Museum of Prehistoric Thera map location

General Information

Address:
Museum of Prehistoric Thera
Fira Santorini 847 00 Greece
Tel: +30 22860 23217
Open: 8.30 - 15.00 (Mon closed)
Price: 3 €

Free on Sundays from November to March and the first Sunday of every month except July.

Small but concise, the well-structured Prehistoric Museum offers a unique time travel in the faraway past of Santorini and Greece and helps the visitor discover, step after step, the continuity and the progress of the Theran civilization through the centuries.

Dwelled from at least mid-5th millennium BC, it was in the 3rd millennium BC that Akrotiri grew from a fishing village to a notable coastal element. Just a few metres from the entrance of the Museum, the early Cycladic marble figurines and the Northeast Aegean-originated vases stand eternal witnesses and reminders of the active role that Thera played not only in the early Cycladic civilization but in the Aegean area in general.

After that, the next rooms do not come as a surprise, but they do amaze us as we realize the high level of development the 17th century BC Akrotiri achieved when it became an urban center and a commercial harbour. Therans invented their own ways of measuring and recording the quality, the ownership and the provenance of commodities. Vases in standardized shapes and decorations, wide range of lead balance weights, seals from the vases with the goods that arrived from Crete, Linear A tablets - they all make us imagine what it must have been like to be a tradesman back then. But it does not end here, as we also admire the carved wooden table, the bronze incense-burner, the round furnace, all of them proving that Therans were not only specialized craftsmen but also valued comfort and beauty.

Their appreciation of beauty becomes more evident on the domain of art. The wall paintings, the jugs and the vases, the jewellery cover almost half the surface of the museum.
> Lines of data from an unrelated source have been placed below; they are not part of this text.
Predictions of a model fitted to DFT for known or invented materials (not calculations).

* LaSmZr2O7 (No. 63): ML-r²SCAN effective mass of a hole (m*_h) 2.00 m_0
* MnIr (No. 123), (101) surface: an ML model of the study of adsorption in HSE06 (starting from r2SCAN's structures) OH adsorption energy (HSE06) -0.45 eV
* NaCaI3 (No. 70), temperature: 300: ML-r²SCAN r2SCAN-BTE orientationally averaged lattice thermal conductivity at 300 K in the isotopically pure limit 0.59 W/m·K
* film of amorphous Al0.6Be0.4O1.3 on 1L-WS2: ML-r2SCAN with hybrid band edges (remark: a learned potential made the glass; this method failed a lab check) CBO (Al0.6Be0.4O1.3 relative to WS2) 2.42 eV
ML-r2SCAN+rVV10 predicts that ScB12(100) with an ErAs(100) overlayer has a contact potential of -0.87 eV.

ML-r2SCAN+rVV10 predicts that NdZn(111) with an AuSn(10-10) overlayer has a contact potential of 1.32 eV.

ML-r2SCAN+rVV10 predicts that Ir(100) with a Ta3B2(100) overlayer has a contact potential of -1.64 eV.

ML-r2SCAN+rVV10 predicts that TbHg(110) with a RuAl(110) overlayer has a contact potential of 1.09 eV.

ML-r2SCAN+rVV10 gives LaMg(100) with a Nb3Au(110) overlayer, coincidence cell 2 a contact potential of 1.59 eV.

ML-r2SCAN+rVV10 predicts that TiSi2(010) (Cmcm) with an ErSb(100) overlayer has a contact potential of 0.34 eV.

ML-r2SCAN+rVV10 gives TiH2(101) with a LaBi(100) overlayer, coincidence cell 3 a contact potential of -0.34 eV.

ML-r2SCAN+rVV10 predicts that P63/mmc Ti2AlC(0001) on P63/mmc Er(0001) has a contact potential of 1.35 eV.

ML-r2SCAN+rVV10 predicts that Y2BiO2(001) with an YIr2(100) overlayer has a contact potential of -0.09 eV.

ML-r2SCAN+rVV10 gives ThRh3(110) with a Ti3AlN(111) overlayer a contact potential of 0.42 eV.

ML-r2SCAN+rVV10 gives Hf2Te(100) with an In(101) overlayer a contact potential of 0.02 eV.

ML-r2SCAN+rVV10 gives CrSb(10-10) with a V2C(010) overlayer a contact potential of -1.29 eV.

ML-r2SCAN+rVV10 predicts that NbAs2(10-1) with a V2GaC(0001) overlayer has a contact potential of -0.21 eV.

ML-r2SCAN+rVV10 predicts that AuSn(0001) with a PtSn(10-10) overlayer has a contact potential of -0.07 eV.

ML-r2SCAN+rVV10 gives P42/mnm MoO2(100) on Fm-3m Pd(100) a contact potential of 1.08 eV.

ML-r2SCAN+rVV10 gives RuO2(101) with a PtIn2(111) overlayer a contact potential of -1.15 eV.

ML-r2SCAN+rVV10 gives NbGa3(101) with a tetragonal MoO2(101) overlayer a contact potential of -0.92 eV.

ML-r2SCAN+rVV10 predicts that BaNb7O9(001) with a Nb2GaC(0001) overlayer has a contact potential of 1.76 eV.

ML-r2SCAN+rVV10 gives PdTe(0001) with a TiSe(10-10) overlayer a contact potential of -0.94 eV.

ML-r2SCAN+rVV10 gives V3S(110) with a ZrAl3(001) overlayer a contact potential of 0.64 eV.

ML-r2SCAN+rVV10 gives V(111) with a Nb2C(011) overlayer a contact potential of -0.19 eV.

ML-r2SCAN+rVV10 predicts that I4/mcm TiSb2(112) on R-3m Ti5Al2C3(0001) has a contact potential of -0.28 eV.

ML-r2SCAN+rVV10 gives P213 RhSi(110) on P4/mmm Sr2Nb5O9(001) a contact potential of 2.37 eV.

ML-r2SCAN+rVV10 gives P6422 TaSi2(10-10) on I41md NbAs(101) a contact potential of -0.57 eV.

Surrogate-model predictions for known or invented materials.

ML-PBEsol+SOC gives WTi3 [Immm, #71] a bulk resistivity at room temperature of 63 uOhm cm.

ML-DFT (r2SCAN) gives Sc13Ca3Se2S15 [Cmmm, #65] a bulk resistivity at room temperature of 44.3 uOhm cm.

ML-DFT (r2SCAN) predicts that InNi2 [Cmcm, #63] has a bulk resistivity at room temperature of 12.3 uOhm cm.

ML-DFT (r2SCAN) predicts that VPt2Te4 [R-3m] has a bulk resistivity at room temperature of 83 uOhm cm.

Estimates, from a fitted model

Table. ML-estimated bulk modulus B [GPa].
Br₃Ce₃F₂ is 28.9
Zn₀.₅₄Mn₀.₄₆Se is 55
Tm2MgNb2O9 is 157
CrCs₄P₂O₁₀ is 28.3
Sm₂SrAl₁.₉₂Fe₀.₀₈O₇ (I4/mmm) is 173
MgAs₀.₀₂P₃.₉₈ is 60
Yb₂Ge₂Te₅ is 41.0
Co₃Mo₂ is 245
NdScAsO0.91F0.09 is 97
Ba9Ge4Ni2O19 is 82
Al₁₂Hf is 82
Ca₀.₉₅Eu₀.₀₅Fe₄As₃ is 89
In₂ZnO₄ is 168
CdZr₂B is 107
NiLu₂O₄ is 163
AsO is 15.5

Learned estimates of DFT results for real and hypothetical materials:

CsK3Sn2Cl8 (P1) was studied in ML-r²SCAN+rVV10, where its bulk modulus equals 13.7 GPa.
Sc<sub>4</sub>Hf<sub>3</sub>O<sub>12</sub> (P-42<sub>1</sub>c) was studied in ML-r2SCAN, where its bulk modulus equals 192 GPa.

According to ML-r2SCAN+rVV10, MgMn2Bi4 (Cmcm) has an E_f of 0.0 eV/atom.
According to ML-r2SCAN meta-GGA, CaLaPt10 (Pmmm) has an E_f of -0.7 eV/atom.
At the ML-r2SCAN+rVV10 level, Au3SiTe4 (Pmn21) shows an E_f of 0.0 eV/atom.
According to ML-r2SCAN meta-GGA, Ta2MnIn (P4/mmm) has an E_f of 0.1 eV/atom.
At the ML-r2SCAN meta-GGA level, Fe2Cu5Pt4Au (Pm) shows an E_f of -0.2 eV/atom.
At the ML-r2SCAN meta-GGA level, ThB2 (P63/mmc) shows an E_f of -0.5 eV/atom.
At the ML-r2SCAN+rVV10 level, KEuGeS4 (P4mm) shows an E_f of -1.3 eV/atom.
At the ML-r2SCAN meta-GGA level, Ni3PtGa3Al (P4mm) shows an E_f of -0.5 eV/atom.
At the ML-r2SCAN meta-GGA level, MnAl2Ni10P2RuRh (Cm) shows an E_f of -0.4 eV/atom.
At the ML-HSE06 hybrid DFT level, RbCd(SCAs)3 (P21/c) shows an E_f of -0.1 eV/atom.
At the ML-r2SCAN+rVV10 level, Mn2IrH4Br (P-4m2) shows an E_f of -0.2 eV/atom.
At the ML-r2SCAN+U level, Mn6OF11 (Amm2) shows an E_f of -2.8 eV/atom.
At the ML-r2SCAN meta-GGA level, La2Pd2Pt6P (Amm2) shows an E_f of -1.0 eV/atom.
At the ML-r2SCAN meta-GGA level, MgNi4In6 (I-42m) shows an E_f of -0.2 eV/atom.
According to ML-r2SCAN meta-GGA, NbAsH2O6 (C2/c) has an E_f of -1.7 eV/atom.
At the ML-HSE06 hybrid DFT level, B21C2 (C2/m) shows an E_f of -0.1 eV/atom.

From the moment we set our eyes on the frescoes of the Ladies and the Monkeys, we are overwhelmed by their rich colors, their lines, their vitality, their sense of movement. And, we are more than impressed by the shape of the clay jugs that remind us of birds ready to fly away. Theran's avant-garde creations possess a timeless quality even though they were made thousands of years ago.

Last but not least, the gold ibex figurine is an impressive small statue; its magic is enhanced by the fact that they have not found out yet what its function was.

Leaving the Museum, we can not but look at Santorini from a different, more humane point of view. At the same time, we feel that our preconceptions about Prehistory have been challenged and that prehistoric is not necessarily a synonym of primitive.